We’ll start by loading two libraries. RCurl is used to read an HTML page. XML is used to parse HTML which can be viewed as a form of XML.
library(RCurl)
## Loading required package: bitops
library(XML)
Let R know where to find the HTML page. Then download and parse it.
theurl <- "http://bulbapedia.bulbagarden.net/wiki/List_of_Pok%C3%A9mon_Trading_Card_Game_expansions"
webpage <- getURL(theurl)
webpage <- readLines(tc <- textConnection(webpage)); close(tc)
doc <- htmlTreeParse(webpage, error=function(...){}, useInternalNodes = TRUE)
Use XPATH to extract all tr (table row) nodes from the HTML page. There is a lot of extraneous information in those tr nodes so we’ll filter the list from 70 elements to 67 elements.
tr <- getNodeSet(doc, "//*/tr")
tr_with_pokemon_sets <- tr[4:length(tr)-1]
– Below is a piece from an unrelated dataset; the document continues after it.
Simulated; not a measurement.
{"formula": "RbLiSO3·2H2O", "space_group": "Cm", "property": "orbital make-up of the electronic states", "method": {"name": "r²SCAN, with Löwdin's projections of the states", "program": "our DFT code", "known_error": "In our tests on 61 crystals, our DFT code and VASP agreed within 0.05 eV on a centre and 1 point on a share nine times in ten, but another choice of orbitals often changes a share by 10 to 60% of itself, and typically moves a centre by 0.1 eV, or by 0.3 for an early metal's d and 0.7 for a metal's p."}, "notes": ["Our DFT code projects the states on free atoms' orbitals, made orthogonal by Löwdin's method, and our own script averages over energy, so counts and shares are approximate.", "A shell's centre is the mean energy of the middle 80% of its filled states, over all its element's atoms, and its marks are the means around their 10% and 90% points. Its count includes its share of the bonds, so a formally empty shell has one too.", "What a shell has below the lowest energy that is counted, as in the 2s bands of N, O and F, is left out, so its count can be short.", "Energies are from the valence-band top, and states are counted down to −12 eV, or −17 for Rb 4p. A shell may have gaps between its marks, so its centre is a mean and needn't be a level. Weight in a distant band can pull a mark far out, and the centre too.", "The shares of the highest filled and the lowest empty state are means over any states that are degenerate with them. Those within 0.3 eV can differ, since a flatter band nearby can outweigh that state.", "These states are calculated without spin–orbit coupling, which would split Rb 4p.", "The remaining notes are on the crystal's structure and ground state.", "The gap in r²SCAN is typically 20 to 30% too narrow, by our tests."], "caution": "Some of these results are doubtful; see the notes after them.", "values": {"filled_shells": {"Rb 4p": {"electrons_per_atom": 6.0, "centre_eV": -9.7, "lower_mark_eV": -9.9, "upper_mark_eV": -9.5}, "H 1s": {"electrons_per_atom": 0.4, "centre_eV": -7.65, "lower_mark_eV": -9.0, "upper_mark_eV": -4.5}, "S 3p": {"electrons_per_atom": 2.1, "centre_eV": -5.06, "lower_mark_eV": -7.2, "upper_mark_eV": -0.2}, "O 2p": {"electrons_per_atom": 5.0, "centre_eV": -3.79, "lower_mark_eV": -7.8, "upper_mark_eV": -1.2}}, "shares_within_0.3_eV_of_the_valence_band_top_percent": {"O 2p": 58, "S 3p": 21, "H 1s": 2, "the rest": 19}, "shares_within_0.3_eV_of_the_conduction_band_bottom_percent": {"S 3p": 16, "O 2p": 11, "H 1s": 8, "the rest": 65}, "shares_of_the_highest_filled_state_percent": {"O 2p": 59, "S 3p": 20, "H 1s": 1, "the rest": 19}, "shares_of_the_lowest_empty_state_percent": {"S 3p": 9, "O 2p": 7, "H 1s": 5, "the rest": 79}}, "structure": {"cell": {"a": 11.385, "b": 5.557, "c": 4.727, "beta": 107.81}, "sites": [["Rb", "2a", 0, 0, 0], ["Li", "2a", 0.3149, 0, 0.3651], ["H", "2a", 0.5341, 0, 0.8084], ["H", "2a", 0.5382, 0, 0.4738], ["H", "4b", 0.221, 0.1365, 0.7524], ["S", "2a", 0.7417, 0, 0.2684], ["O", "2a", 0.2019, 0, 0.6139], ["O", "2a", 0.4831, 0, 0.5985], ["O", "2a", 0.6003, 0, 0.182], ["O", "4b", 0.2743, 0.2809, 0.1101]], "relaxed_in": "r²SCAN", "starting_structure": "a calculated one from the Alexandria database"}, "ground_state": {"method": "r²SCAN", "program": "our DFT code", "energy_above_hull_meV_per_atom": 47, "magnetic_order": "none"}, "notes_on_the_results": {"notes": ["The highest energy at which Rb 4p holds most of the states is −9.44 eV, and the next band begins 1.05 eV above that.", "The rest of the states lies in shells that aren't named, such as most elements' outer s, or in no orbital, as between the atoms. At the conduction-band bottom it is so large that the named shells are a poor description. Most metals' empty p shells aren't projected on, so their neighbours' counts and shares take in part of that weight."]}, "run_times": {"this_property": ["Our DFT code, r²SCAN single point with density of states (12 atoms, 150 k-points, 1,452-point k-mesh for the density of states): 30 s on 16 vCPUs (Intel Xeon)."]}}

Let’s look at one example of the HTML. It holds information about one Pokemon set. The pound signs at the start of the lines are not part of the data, they are just part of the printing.
tr_with_pokemon_sets[1]
[[1]]
<tr><th> 1
</th>
<td> 1
</td>
<td>
</td>
<td> <a href="/wiki/Base_Set_(TCG)" title="Base Set (TCG)">Base Set</a>
</td>
<td> Expansion Pack
</td>
<td> 102
</td>
<td> 102
</td>
<td> January 9, 1999
</td>
<td> October 20, 1996
</td></tr>
In order to make sense of that HTML, we’ll use a custom function to manipulate each element in tr_with_pokemon_sets. Generally speaking, the function removes newlines and HTML syntax. It also provides data types and column names.
xmlToCsv <- function(xml) {
a <- gsub('\n\n','\t', xmlValue(xml))
b <- gsub('\t\t','\t \t', a)
d <- gsub('\t\t','\t', b)
e <- gsub('^ |\t$','', d)
f <- gsub('\t ','\t', e)
cc <- c("numeric", "numeric", "character", "character", "character", "character", "character", "character", "character")
cn <- c("EngNumber", "JpNumber", "Icon", "EngSet", "JpSet", "EngCardCount", "JpCardCount", "EngDate", "JpDate")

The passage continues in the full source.